Two days ago, on the Facebook, I linked this always pleasant bit of information: we dodge extinction because a huge asteroid will sail right past us on Halloween. (And by “right past us” I mean, c. 300k miles). What gave me a slight chuckle was the article’s admission that this asteroid was just discovered, as in: “Oh crap, there it is; and it’s coming fast.” No time to rustle up some guys from an oil rig, train them in space flight, launch them into space, blah, blah, blah. Nope. This cosmic beanbag is almost here. It also gave me a chuckle because the story reminded me of something I read from Bill Bryson, who always gives me a chuckle.
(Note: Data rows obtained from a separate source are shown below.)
* C11H8CdClN3S (P-1): r²SCAN+rVV10 field gradient Vzz (Cl) -5.93 ×10²¹ V/m², field gradient's asymmetry (Cl) 0.93, quadrupole coupling size (Cl) 11.7 MHz, highest NQR line (Cl) 6.64 MHz
* TlBeF3 (Pnma): r2SCAN field gradient Vzz (Tl) 1.08 ×10²¹ V/m², field gradient's asymmetry (Tl) 0.89, field gradient Vzz (Be) -0.28 ×10²¹ V/m², field gradient's asymmetry (Be) 0.95, quadrupole coupling size (Be) 0.356 MHz, highest NQR line (Be) 0.203 MHz
* CrPd2Ag (P4/mmm): r2SCAN field gradient Vzz (Cr) 0.05 ×10²¹ V/m², field gradient's asymmetry (Cr) 0.00, quadrupole coupling size (Cr) 0.168 MHz, highest NQR line (Cr) 0.084 MHz, field gradient Vzz (Pd) -5.34 ×10²¹ V/m², field gradient's asymmetry (Pd) 0.42
* LaNiRhSb2 (P4/nmm): r2SCAN field gradient Vzz (La) -0.47 ×10²¹ V/m², field gradient's asymmetry (La) 0.00, quadrupole coupling size (La) 2.36 MHz, highest NQR line (La) 0.506 MHz, field gradient Vzz (Rh) -6.00 ×10²¹ V/m², field gradient's asymmetry (Rh) 0.00
* Sc3MgC4 (Immm): r2SCAN field gradient Vzz (Mg) 0.46 ×10²¹ V/m², field gradient's asymmetry (Mg) 0.04, quadrupole coupling size (Mg) 2.19 MHz, highest NQR line (Mg) 0.657 MHz, field gradient Vzz (C) -1.67 ×10²¹ V/m², field gradient's asymmetry (C) 0.36
* RaUS3 (Pnma): r²SCAN+rVV10 field gradient Vzz (Ra) -8.40 ×10²¹ V/m², field gradient's asymmetry (Ra) 0.85
* Sc6Mg5Ag (Cmmm): r2SCAN field gradient Vzz (Ag) -1.61 ×10²¹ V/m², field gradient's asymmetry (Ag) 0.84
* rubidium tellurate (C2/m): r2SCAN field gradient Vzz (Te) 1.48 ×10²¹ V/m², field gradient's asymmetry (Te) 0.11
* AgBiGe2S6 (C2/c): r2SCAN field gradient Vzz (Ge) -3.04 ×10²¹ V/m², field gradient's asymmetry (Ge) 0.54, quadrupole coupling size (Ge) 14.4 MHz, highest NQR line (Ge) 2.35 MHz
* NbW7 (P4/mmm): r2SCAN field gradient Vzz (Nb) 0.82 ×10²¹ V/m², field gradient's asymmetry (Nb) 0.00, quadrupole coupling size (Nb) 6.35 MHz, highest NQR line (Nb) 1.06 MHz
* Y3ZnGe3 (C2/m): r2SCAN field gradient Vzz (Zn) 1.68 ×10²¹ V/m², field gradient's asymmetry (Zn) 0.52, quadrupole coupling size (Zn) 4.96 MHz, highest NQR line (Zn) 1.42 MHz
* CdAlCl4 (P-1): r²SCAN+rVV10 field gradient Vzz (Cd) -15.8 ×10²¹ V/m², field gradient's asymmetry (Cd) 0.05, field gradient Vzz (Al) -0.94 ×10²¹ V/m², field gradient's asymmetry (Al) 0.01, quadrupole coupling size (Al) 3.32 MHz, highest NQR line (Al) 0.997 MHz
* Ba3Au3Ga2 (Cmcm): r2SCAN field gradient Vzz (Ga) 3.41 ×10²¹ V/m², field gradient's asymmetry (Ga) 0.53, quadrupole coupling size (Ga) 14.1 MHz, highest NQR line (Ga) 7.37 MHz
* La2IrPd (Amm2): r2SCAN field gradient Vzz (Pd) 6.96 ×10²¹ V/m², field gradient's asymmetry (Pd) 0.11, quadrupole coupling size (Pd) 111 MHz, highest NQR line (Pd) 33.3 MHz
* MgAl2Se2S2 (R-3m): r²SCAN+rVV10 field gradient Vzz (Mg) 0.073 ×10²¹ V/m², field gradient's asymmetry (Mg) 0.00, quadrupole coupling size (Mg) 0.350 MHz, highest NQR line (Mg) 0.105 MHz, field gradient Vzz (Al) -2.83 ×10²¹ V/m², field gradient's asymmetry (Al) 0.00
* neodymium(III) formate (R3m): r2SCAN field gradient Vzz (H) 2.39 ×10²¹ V/m², field gradient's asymmetry (H) 0.06, quadrupole coupling size (H) 0.165 MHz, highest NQR line (H) 0.127 MHz, field gradient Vzz (C) 4.48 ×10²¹ V/m², field gradient's asymmetry (C) 0.61
* Li4HP5O15 (P-1): r2SCAN field gradient Vzz (H) 1.54 ×10²¹ V/m², field gradient's asymmetry (H) 0.28, quadrupole coupling size (H) 0.106 MHz, highest NQR line (H) 0.087 MHz
* Sr8InGa2 (C2/m): r2SCAN field gradient Vzz (In) 4.89 ×10²¹ V/m², field gradient's asymmetry (In) 0.38, quadrupole coupling size (In) 91.3 MHz, highest NQR line (In) 15.0 MHz, field gradient Vzz (Ga) -3.77 ×10²¹ V/m², field gradient's asymmetry (Ga) 0.76
* La8RuIn3 (P63mc): r2SCAN field gradient Vzz (Ru) 4.21 ×10²¹ V/m², field gradient's asymmetry (Ru) 0.00, quadrupole coupling size (Ru) 46.8 MHz, highest NQR line (Ru) 14.0 MHz, field gradient Vzz (In) -3.14 ×10²¹ V/m², field gradient's asymmetry (In) 0.54
* RbBa2Cr2F11 (I4/mmm): r²SCAN+U field gradient Vzz (Rb) -2.47 ×10²¹ V/m², field gradient's asymmetry (Rb) 0.00, quadrupole coupling size (Rb) 7.97 MHz, highest NQR line (Rb) 3.99 MHz, field gradient Vzz (Ba) -2.84 ×10²¹ V/m², field gradient's asymmetry (Ba) 0.00
* C24H28EuLiN8S4 (C2): r²SCAN+rVV10 field gradient Vzz (Li) -0.049 ×10²¹ V/m², field gradient's asymmetry (Li) 0.81, quadrupole coupling size (Li) 0.047 MHz, highest NQR line (Li) 0.026 MHz
* ScNiRhSi3 (I4/mmm): r2SCAN field gradient Vzz (Sc) -0.40 ×10²¹ V/m², field gradient's asymmetry (Sc) 0.00, quadrupole coupling size (Sc) 2.11 MHz, highest NQR line (Sc) 0.453 MHz, field gradient Vzz (Ni) -2.95 ×10²¹ V/m², field gradient's asymmetry (Ni) 0.00
* Ti2InN (R-3m): r2SCAN field gradient Vzz (Ti) 1.18 ×10²¹ V/m², field gradient's asymmetry (Ti) 0.00, quadrupole coupling size (Ti) 7.02 MHz, highest NQR line (Ti) 1.50 MHz, field gradient Vzz (In) -24.1 ×10²¹ V/m², field gradient's asymmetry (In) 0.00
* ScPdSb (P63mc): r2SCAN field gradient Vzz (Sc) 1.04 ×10²¹ V/m², field gradient's asymmetry (Sc) 0.00, quadrupole coupling size (Sc) 5.52 MHz, highest NQR line (Sc) 1.18 MHz, field gradient Vzz (Pd) -1.64 ×10²¹ V/m², field gradient's asymmetry (Pd) 0.00
* RbYbGaTe3 (Cmcm): r²SCAN+rVV10 field gradient Vzz (Rb) 0.34 ×10²¹ V/m², field gradient's asymmetry (Rb) 0.12, quadrupole coupling size (Rb) 1.10 MHz, highest NQR line (Rb) 0.550 MHz, field gradient Vzz (Ga) 4.85 ×10²¹ V/m², field gradient's asymmetry (Ga) 0.93
* CsTlGeSeS2 (C2/m): r²SCAN+rVV10 field gradient Vzz (Cs) 4.15 ×10²¹ V/m², field gradient's asymmetry (Cs) 0.30, quadrupole coupling size (Cs) 0.344 MHz, highest NQR line (Cs) 0.073 MHz, field gradient Vzz (Tl) -10.9 ×10²¹ V/m², field gradient's asymmetry (Tl) 0.31
* Sc2CBr2 (R-3m): r²SCAN+rVV10 field gradient Vzz (Sc) 0.30 ×10²¹ V/m², field gradient's asymmetry (Sc) 0.00, quadrupole coupling size (Sc) 1.61 MHz, highest NQR line (Sc) 0.345 MHz, field gradient Vzz (C) 0.06 ×10²¹ V/m², field gradient's asymmetry (C) 0.00
* Mg3Ag4Ga (Immm): r2SCAN field gradient Vzz (Ga) -0.53 ×10²¹ V/m², field gradient's asymmetry (Ga) 0.23, quadrupole coupling size (Ga) 2.20 MHz, highest NQR line (Ga) 1.11 MHz
* MgAl4O7 (C2/c): r2SCAN field gradient Vzz (Mg) -0.95 ×10²¹ V/m², field gradient's asymmetry (Mg) 0.33, quadrupole coupling size (Mg) 4.59 MHz, highest NQR line (Mg) 1.35 MHz
* TiPtZn (P63/mmc): r2SCAN field gradient Vzz (Ti) 0.42 ×10²¹ V/m², field gradient's asymmetry (Ti) 0.07, quadrupole coupling size (Ti) 2.50 MHz, highest NQR line (Ti) 0.535 MHz, field gradient Vzz (Zn) 4.42 ×10²¹ V/m², field gradient's asymmetry (Zn) 0.01
* Sc5Co4Rh (P4/mmm): r2SCAN field gradient Vzz (Rh) -1.15 ×10²¹ V/m², field gradient's asymmetry (Rh) 0.00
* CoRh2Pd (R3m): r2SCAN field gradient Vzz (Co) -1.72 ×10²¹ V/m², field gradient's asymmetry (Co) 0.00, quadrupole coupling size (Co) 17.5 MHz, highest NQR line (Co) 3.74 MHz, field gradient Vzz (Pd) 0.86 ×10²¹ V/m², field gradient's asymmetry (Pd) 0.00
Simulation summary

compound, space group, system, functional, remark, result
TaPt2Ni, Pmmn, "(100) surface, 6.6 Å film", DFT (r2SCAN), -, surface energy 2.17 J/m²
A15 Nb3Ir, -, -, AM05, -, N(E) within ~0.4 eV of EF 0.767 states/eV per atom
YbMgGe, Pnma, "(100) surface, 14.4 Å film", DFT-PBEsol, -, surface energy 1.05 J/m²
RhSbS(0 0 1) slab, P2_13, 12.0 Å film, hybrid DFT (HSE06), -, theoretical minimum direct band gap 0.894 eV
silicon sesquitelluride (Si2Te3), -, isolated sheet, TASK, -, work function 4.40 eV
PdZnF6, R-3, -, DD-RSH-CAM, -, theoretical largest eigenvalue gap in the neighborhood of the Fermi level 6.590 eV; theoretical occupied-unoccupied gap 6.590 eV
CsBeF3(0 0 1) slab, P2_12_12_1, 12.9 Å film, DFT (LDA), -, theoretical electronic band gap 6.41 eV
barium nickel tetrafluoride (BaNiF4), Cmc2_1, "(0 1 0)-oriented surface, 7.2 Å film", hybrid DFT (HSE06), -, electron affinity χ 2.81 eV
Nb5In(1 1 0) slab, P4/mmm, 7.2 Å film, DFT (r2SCAN), -, surface energy 2.09 J/m²
Hf3Rh2CuGaAl2(0 1 0) slab, Amm2, 18.5 Å film, r2SCAN+SOC, doubtful, N(E) within ~0.2 eV of EF 0.416 states/eV per atom
Ge5Si7C4, P1, -, DFT (LDA), -, N(E) within ~0.4 eV of EF 0.122 states/eV per atom
Ruddlesden-Popper Sr3Fe2O6(1 0 1) slab, -, 7.5 Å film, DFT (r2SCAN), not the ground state, average distance from each atom to its closest neighbor 2.071 Å; slab thickness between the outermost nuclei 7.245 Å; shortest interatomic distance 1.843 Å
CV2, P-3m1, "substitutional Re impurity at the vanadium site (Re_V), 1 in 18", r2SCAN+SOC, -, N(E) within ~0.4 eV of EF 0.511 states/eV per atom
YTaN2O(1 0 0) slab, Pnma, 11.4 Å film, DFT (r2SCAN), -, surface energy 1.63 J/m²
RbK2ReO4, I-4, -, SCAN+rVV10, doubtful, reciprocal of the direction-averaged inverse hole effective mass 4.807 m0
WTiV2O8, Cmmm, "Nb substituting for V, 1 in 4", DFT (r2SCAN), -, unit cell dimension a 6.560 Å; b-axis lattice constant 6.648 Å; c-axis lattice parameter 5.933 Å; average of the 6 shortest interatomic distances from the doping site 1.992 Å; ΔV_atom/V_atom 2.885 %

r2SCAN+U gives ZnNiZrO$_4$ in P4$_1$22 a formation enthalpy of -2.43 eV atom⁻¹. r2SCAN+U+rVV10 gives CrRuF8 in P-1 a maximum local moment m$_{max}$ of 2.03 μB, a μ$_{0M}$ of 0.00 T, an absolute value of the spin polarization at E$_F$ of 100 % and a lowest energy among non-FM spin configurations, referenced to FM of -60 meV per magnetic atom. r2SCAN+U predicts that LiFeP$_2$O$_7$ in C2 has a net magnetization of 0.00 μB per atom. PBEsol+DMFT at 600 K with a fixed double counting, paramagnetic gives Co$_{13}$Ga$_3$ in Amm2 a DMFT spectral gap in the paramagnetic state of 0.0 eV, an effective mass enhancement from dynamical mean-field theory of 2.22, a linear specific-heat coefficient γ (DMFT, per f.u.) of 213.5 mJ/(mol K²), a largest instantaneous local magnetic moment along one axis from DMFT of 1.64 μB and a max. long-lived local moment m$_z$ (DMFT, PM phase) of 0.89 μB. r2SCAN gives TaVGe$_2$ in P2$_1$ (spin-paired calculation) a formation enthalpy of -0.26 eV atom⁻¹. r2SCAN+rVV10 gives CoGa$_2$VTe$_6$ in R$\bar{3}$m a net magnetization of 0.00 μB per atom. r2SCAN gives the (301) surface of NiPd2Zn in Fm-3m a surface energy γ of 1.68 J m⁻². r2SCAN predicts that BaCo4N2 in P-1 has a cell volume per atom of 14.3 Å^3/atom. r2SCAN+U gives Ga$_4$VO$_8$ in C2/m a modulus of rigidity of 81 GPa and an E-modulus of 210 GPa. r2SCAN gives HfPtCu in Pnma a density of 15.00 g/cc, a formation energy ΔE$_{cp}$ relative to the most competing phases of 19 meV/atom, a cohesive energy per atom of 6.12 eV atom⁻¹ and a DOS at the Fermi level of 0.32 per eV per atom. PET-OMat, harmonic, on a structure that the potential relaxed and DFT didn't gives Cu$_3$SnO$_5$ in P2$_1$ a lowest Γ-point optical phonon frequency from a machine-learned potential (negative if imaginary) of 8 cm-1, an ω$_{max}$(Γ) (MLIP, no LO-TO splitting) of 699 cm-1, a lowest phonon frequency at cell-doubling wavevectors from a machine-learning potential (negative if imaginary) of 4 cm-1, a MLIP minimum phonon frequency ω$_{min}$ (negative if imaginary, otherwise 0) of 0 cm-1, a maximum phonon frequency (machine-learning potential) of 709 cm-1 and a MLIP-predicted mean phonon wavenumber of 311 cm-1. r2SCAN predicts that Zn$_3$Fe$_4$S$_9$ in P1 has a bulk modulus B$_0$ of 38 GPa.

After supplying a useful analogy for the sheer number of asteroids and the Earth’s interaction with them, Bryson writes:
As Steven Ostro of the Jet Propulsion Laboratory has put it, “Suppose that there was a button you could push and you could light up all the Earth-crossing asteroids larger than about ten metres, there would be over a hundred million of these objects in the sky.” In short, you would see not a couple of thousand distant twinkling stars, but millions upon millions upon millions of nearer, randomly moving objects–“all of which are capable of colliding with the Earth and all of which are moving on slightly different courses through the sky at different rates. It would be deeply unnerving.” Well, be unnerved, because it is there. We just can’t see it.”
–Bryson, A Short History of Nearly Everything (2003), 171
A few pages later, Bryson unfolds the really good news:
I asked [Ray Anderson and Brian Witzke] how much warning we would receive if a similar hunk of rock [i.e. the one that caused the Chicxulub crater] were coming towards us today. “Oh, probably none,” said Anderson breezily. “It wouldn’t be visible to the naked eye until it warmed up and that wouldn’t happen until it hit the atmosphere, which would be about one second before it hit the Earth. You’re talking about something moving many tens of times faster than the fastest bullet. Unless it had been seen by someone with a telescope, and that’s by no means a certainty, it would take us completely by surprise.”
The next three pages are fairly detailed educated guesses as to what would happen next. It ain’t pretty. Happy weekend, everybody.